Efficient Multi-Instance Generation with Janus-Pro-Dirven Prompt Parsing
This addresses the challenge of synthesizing complex scenes with multiple objects for image generation applications, representing a strong incremental improvement.
The paper tackles the problem of text-guided diffusion models struggling with complex multi-object scenes by introducing Janus-Pro-driven Prompt Parsing for layout generation and MIGLoRA for parameter-efficient fine-tuning, achieving state-of-the-art performance on COCO and LVIS benchmarks.
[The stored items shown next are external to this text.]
* orthorhombic Pd4Mg4Li2GeSb3 in Cmm2, no. 35: r2SCAN+rVV10 shear modulus 40 GPa, Young's modulus 104 GPa
* rhombohedral ordered Ba0.5Ca0.5CdSnP2 in R3m, no. 160: r2SCAN meta-GGA shear modulus 35 GPa, Young's modulus 85 GPa
* tetragonal InAgGeSe4 in I-4, no. 82: r2SCAN+rVV10 shear modulus 18 GPa, Young's modulus 47 GPa
* rhombohedral GaGeSe in R-3m, no. 166: r2SCAN+D4 shear modulus 24 GPa, Young's modulus 58 GPa
* orthorhombic tantalum oxynitride in Pbca, no. 61: r2SCAN meta-GGA shear modulus 94 GPa, Young's modulus 251 GPa
* monoclinic Cd4Si2O7F2 in P2_1/c, no. 14: r2SCAN meta-GGA shear modulus 38 GPa, Young's modulus 102 GPa
* Na2SrN6 in Immm: r2SCAN meta-GGA shear modulus 18 GPa, Young's modulus 47 GPa
* rhombohedral bismuth bromide in R-3c, no. 167: r2SCAN meta-GGA shear modulus 11 GPa, Young's modulus 28 GPa
* rhombohedral SnAuPtMg2Sb in R3m, no. 160: DFT (PBEsol) shear modulus 33 GPa, Young's modulus 87 GPa
* cubic Y4N3 in I-43m, no. 217: DFT (PBEsol) shear modulus 89 GPa, Young's modulus 215 GPa
* Sr2AlTa3O11 in R-3c: r2SCAN meta-GGA shear modulus 79 GPa, Young's modulus 209 GPa
* rhombohedral NbSc4Na3O6N2 in R-3m, no. 166: r2SCAN+rVV10 shear modulus 96 GPa, Young's modulus 235 GPa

Computed values

Within SevenNet-0 (machine-learned potential), the (11-20) surface of ferroelectric LiNbO3 [R3c] (7.7 Å film) is found to have an E_surf of 0.95 J m⁻².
Simulation summary

Q: What does DFT (LDA) give for a nanosheet of CoO2 (cobalt dioxide) (uniaxial ΔL/L_0 = +0.8% along the in-plane direction orthogonal to a shortest lattice vector) (remark: doubtful: the smearing may have much effect on the result)?
A: The spin polarization near the Fermi level is -59.64 % and the maximum local spin moment is 0.694 μ_B.

Task: estimate the PET-OMat-S (machine-learned potential) result for Co3NiSi8 (C2/m, No. 12) ((100) in-plane biaxial strain of +2.4%, no out-of-plane cell relaxation).
Answer: strain energy 13.81 meV/atom and direction-averaged in-plane stress σ_ip (positive for tension) 7.067 GPa

Task: estimate the HSE06@PBE result for δ-cesium lead triiodide (remark: doubtful: the k-points may have missed a band edge, or a crossing of bands).
Answer: theoretical E_gap 3.10 eV

Q: What does hybrid DFT (HSE06) give for ordered W0.5Mo0.5Se1.5Te0.5 (P3m1, No. 156)?
A: The theoretical direct band gap is 1.750 eV.

Task: estimate the GFN1-xTB (tight binding) result for Sn5Si7 (P3m1, No. 156) (-0.8% isotropic strain within the (10-10) plane).
Answer: V/N 25.9 A^3/atom

Task: estimate the PBE+D3(BJ) result for BiIn2SbTe6 (R3m) (-1% biaxial strain in the (001) plane).
Answer: strain perpendicular to the (001) plane 1.328 %

Task: estimate the mBJ result for ordered AlAs0.125P0.125Sb0.75 (Amm2, No. 38) (+1.8% shear, axes [001] and [100]) (remark: doubtful).
Answer: harmonic mean of the directional hole effective masses 0.386 m_0

Task: estimate the DFT (r2SCAN) result for a nanosheet of ordered InTa0.5Nb0.5P2I2 (remark: doubtful).
Answer: ionisation energy 5.74 eV

Q: What does DFT-PBEsol give for WCr7 (P2/m)?
A: The mean distance d_avg of the 8 nearest atoms from the Cr site is 2.480 Å.

Task: estimate the DFT-PBE result for cubic perovskite rubidium lead tribromide.
Answer: electron effective mass m* 0.22 m_0

Q: What does DFT-PBEsol give for NaBiHf2O6 (R3)?
A: The electron effective mass m* is 0.58 m_0.

Task: estimate the DFT (LDA) result for WReS2Te2 (Pm, No. 6) (remark: doubtful: it includes the strain energy of another functional's geometry).
Answer: formation energy from the elements -0.40 eV atom⁻¹

Task: estimate the DFT-PBE result for Na2TaNbO6 (Amm2) (+0.8% uniaxial strain along [010]).
Answer: first-shell Ta bond distance (max.) 2.085 Å and mean strain normal to the load axis -0.220 %

Q: What does DFT-PBE give for HfGeO4 (hafnium germanate) (I-4m2, No. 119)?
A: The theoretical E_gap is 2.76 eV.

When Ge (Fd-3m) is measured, the volume is 22.64 Å³/atom (298 K, diffraction).
Q: What does GFN1-xTB (tight binding) give for R8 germanium (R-3, No. 148)?
A: The V/N is 22.4 A^3/atom.

Task: estimate the DFT-PBE result for Ag2NiSn (Pmmn, No. 59) (at 20 gigapascals).
Answer: DOS within ~0.2 eV of E_F 0.394 states/eV per atom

DFT results

1. InN, Co(In), 1 in 18: PBEsol+DMFT largest long-lived d-shell local moment in the paramagnetic state 3.621 Bohr magnetons, maximum instantaneous local moment of a d shell 3.672 Bohr magnetons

First-principles data

| Compound | Symmetry | Functional | Incompressibility [GPa] |
|---|---|---|---|
| Cr4SnTe8 | R-3m | r2SCAN+rVV10 | 33 |
| V4Mn5Zn | P4/mmm | r2SCAN | 97 |
| perovskite-type ErRh3B | - | r2SCAN | 200 |
| PrNiP | P6_3/mmc | r2SCAN | 119 |
| C20H24CuN18O8 | P-1 | r2SCAN+rVV10 | 19 |
| BaCaRh2Ge2 | P4mm | r2SCAN+rVV10 | 40 |
| V2NiRh5 | I4/mmm | r2SCAN | 266 |
| Sc3HfZr | C2/m | r2SCAN | 68 |
| Mg3ZnIn | C2/m | r2SCAN | 48 |
| FePd3Cu | Cmcm | r2SCAN | 178 |
| C9H9ClCuN5 | P-1 | r2SCAN+rVV10 | 22 |
| CrCoP2 | Pmn2_1 | r2SCAN | 153 |
| γ-PdCl2 | - | r2SCAN+rVV10 | 28 |
| Ni5Ge3 | C2/c | r2SCAN | 177 |
| LaIrPtAl5 | Imm2 | r2SCAN | 103 |
| Nb5Fe4Si4 | I4/m | r2SCAN | 192 |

Computed values

wurtzite beryllium sulfide, at 20 GPa
functional: HSE06@PBE
calculated smallest direct gap: 6.289 eV

MoReS4 (space group P-6m2)
functional: r²SCAN
remark: doubtful: it includes the strain energy of another functional's geometry
energy of formation: -0.6 eV/atom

Calculated properties

At the DFT (r2SCAN) level, interstitial H in Hf4CN3 (Pm-3m) shows an interstitial hydrogen binding energy of -1.58 eV, a relaxation volume of one H interstitial of 3.2 Å3 and a change in total magnetic moment of the cell on adding one H atom of 0.00 μB. At the DFT (r2SCAN) level, H$_\text{i}$ in filled skutterudite Co$_4$SnSb$_{12}$ shows an interstitial hydrogen binding energy of -0.67 eV, a relaxation volume of one H interstitial of 4.2 Å3 and a change in total magnetic moment of the cell on adding one H atom of 0.00 μB. According to DFT (r2SCAN), H$_\text{i}$ in Ta$_7$MoN$_8$ (P-62m) has an interstitial hydrogen binding energy of -0.94 eV, a relaxation volume of one H interstitial of 1.8 Å3 and a change in total magnetic moment of the cell on adding one H atom of 0.00 μB. According to r²SCAN+rVV10, H$_\text{i}$ in Nd$_2$ThAs$_3$ (Immm) (remark: 4f moments left out) has an interstitial hydrogen binding energy of -0.32 eV, a relaxation volume of one H interstitial of 1.7 Å3 and a change in total magnetic moment of the cell on adding one H atom of 0.00 μB. At the DFT (r2SCAN) level, H$_\text{i}$ in BaPd (Cmcm) (remark: in a cell of 8 atoms) shows an interstitial hydrogen binding energy of 0.37 eV and a relaxation volume of one H interstitial of 8.6 Å3. According to DFT (r2SCAN), interstitial H in Na8Zr18N27 (P-3m1) has an interstitial hydrogen binding energy of 1.83 eV, a relaxation volume of one H interstitial of -0.8 Å3 and a change in total magnetic moment of the cell on adding one H atom of 0.00 μB. According to DFT-PBEsol, H$_\text{i}$ in NdB$_6$ (Pm-3m) (remark: 4f moments left out) has an interstitial hydrogen binding energy of -1.36 eV, a relaxation volume of one H interstitial of 3.0 Å3 and a change in total magnetic moment of the cell on adding one H atom of 0.00 μB. At the DFT (r2SCAN) level, interstitial H in VAlB4 (P6/mmm) (remark: in a cell of 24 atoms) shows an interstitial hydrogen binding energy of -1.78 eV and a relaxation volume of one H interstitial of 2.9 Å3.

First-principles data

Q: What does r2SCAN meta-GGA give for an O atom (bonded to 2 In and 1 Ga; 3.29 Å from the defect) at an O vacancy holding two H (charge +2; as one H on metal and a hydroxyl; the missing O was bonded to 2 In, 1 Ga and 1 Zn; nearest metals In at 2.0 Å, Zn at 2.1 Å, Ga at 2.3 Å, In at 2.8 Å and Zn at 3.2 Å) in amorphous InGaZnO4 (remark: not checked against measurements; a learned potential made the glass; without the cell's charged background, about 0.2 eV higher per unit of positive charge; with the core hole its sign may differ)?
A: The O 1s XPS binding energy shift (initial-state approximation) referenced to the mean of all O sites in the defect-free film is 0.23 eV and the O 1s binding energy shift in the initial-state approximation, relative to the same atom without the defect is 0.06 eV.

Q: What does r2SCAN+rVV10//rev-vdW-DF2 give for solid C20H28N8Si (SMILES Cc1cc(C)n([Si](n2nc(C)cc2C)(n2nc(C)cc2C)n2nc(C)cc2C)n1) (molecular crystal, space group P-1, 4 formula units per primitive cell) (remark: the same calculation in rev-vdW-DF2 missed its lab check on differences between like compounds)?
A: The E_sub (no ZPE or thermal corrections) is 156.8 kJ/mol and the Δ_subH at 298 K (approximated by static Δ_subE − 2RT) is 151.9 kJ/mol.

Task: estimate the transition-state theory on HSE06-D3(BJ)//r2SCAN+rVV10 with a ωB97M-V cluster correction result for the etch step (*Si)2SiF2 + H2O(g) → (*Si)SiF2(OH) + *SiH (H2O breaking the Si-Si back bond; once the site has reacted with 1 F2) on Si(100)-(2×1), with one F on each dimer atom (1.18 nm² cell) (remark: r2SCAN+rVV10 missed its lab check on barriers).
Answer: log₁₀ of the barrier-crossing rate (s⁻¹ per free site) from the gas phase at 25 °C and 1 Torr -8.9, log₁₀ of the barrier-crossing rate (s⁻¹ per free site) from the gas phase at 250 °C and 1 Torr -4.4, log₁₀ of the barrier-crossing rate (s⁻¹ per free site) from the gas phase at 600 °C and 1 Torr -1.9, log10 of the rate constant in s⁻¹ for reaction from the adsorbed state at 25 °C -6.4, log10 of the rate constant in s⁻¹ for reaction from the adsorbed state at 250 °C 1.3 and log10 of the rate constant in s⁻¹ for reaction from the adsorbed state at 600 °C 5.3

Q: What does DFT (PBEsol) give for perovskite SrHfO3 ((001) film at 0% biaxial strain, space group Pnma, pseudocubic axes a ≤ b) (remark: the same calculation in r2SCAN+rVV10 missed its lab check; r2SCAN+rVV10 missed a lab check of how strain shifts anatase's soft mode)?
A: The soft TO mode frequency for E ∥ a is 132 1/cm, the soft-mode frequency (E ∥ b) is 123 1/cm, the soft-mode frequency (E ∥ c) is 132 1/cm, the fractional soft-mode contribution to ε_ion along a is 0.11, the relative contribution of the soft mode to the lattice dielectric constant along b is 0.25 and the fraction of the c-axis ionic permittivity due to the soft mode is 0.11.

Recent advances in text-guided diffusion models have revolutionized conditional image generation, yet they struggle to synthesize complex scenes with multiple objects due to imprecise spatial grounding and limited scalability. We address these challenges through two key modules: 1) Janus-Pro-driven Prompt Parsing, a prompt-layout parsing module that bridges text understanding and layout generation via a compact 1B-parameter architecture, and 2) MIGLoRA, a parameter-efficient plug-in integrating Low-Rank Adaptation (LoRA) into UNet (SD1.5) and DiT (SD3) backbones. MIGLoRA is capable of preserving the base model's parameters and ensuring plug-and-play adaptability, minimizing architectural intrusion while enabling efficient fine-tuning. To support a comprehensive evaluation, we create DescripBox and DescripBox-1024, benchmarks that span diverse scenes and resolutions. The proposed method achieves state-of-the-art performance on COCO and LVIS benchmarks while maintaining parameter efficiency, demonstrating superior layout fidelity and scalability for open-world synthesis.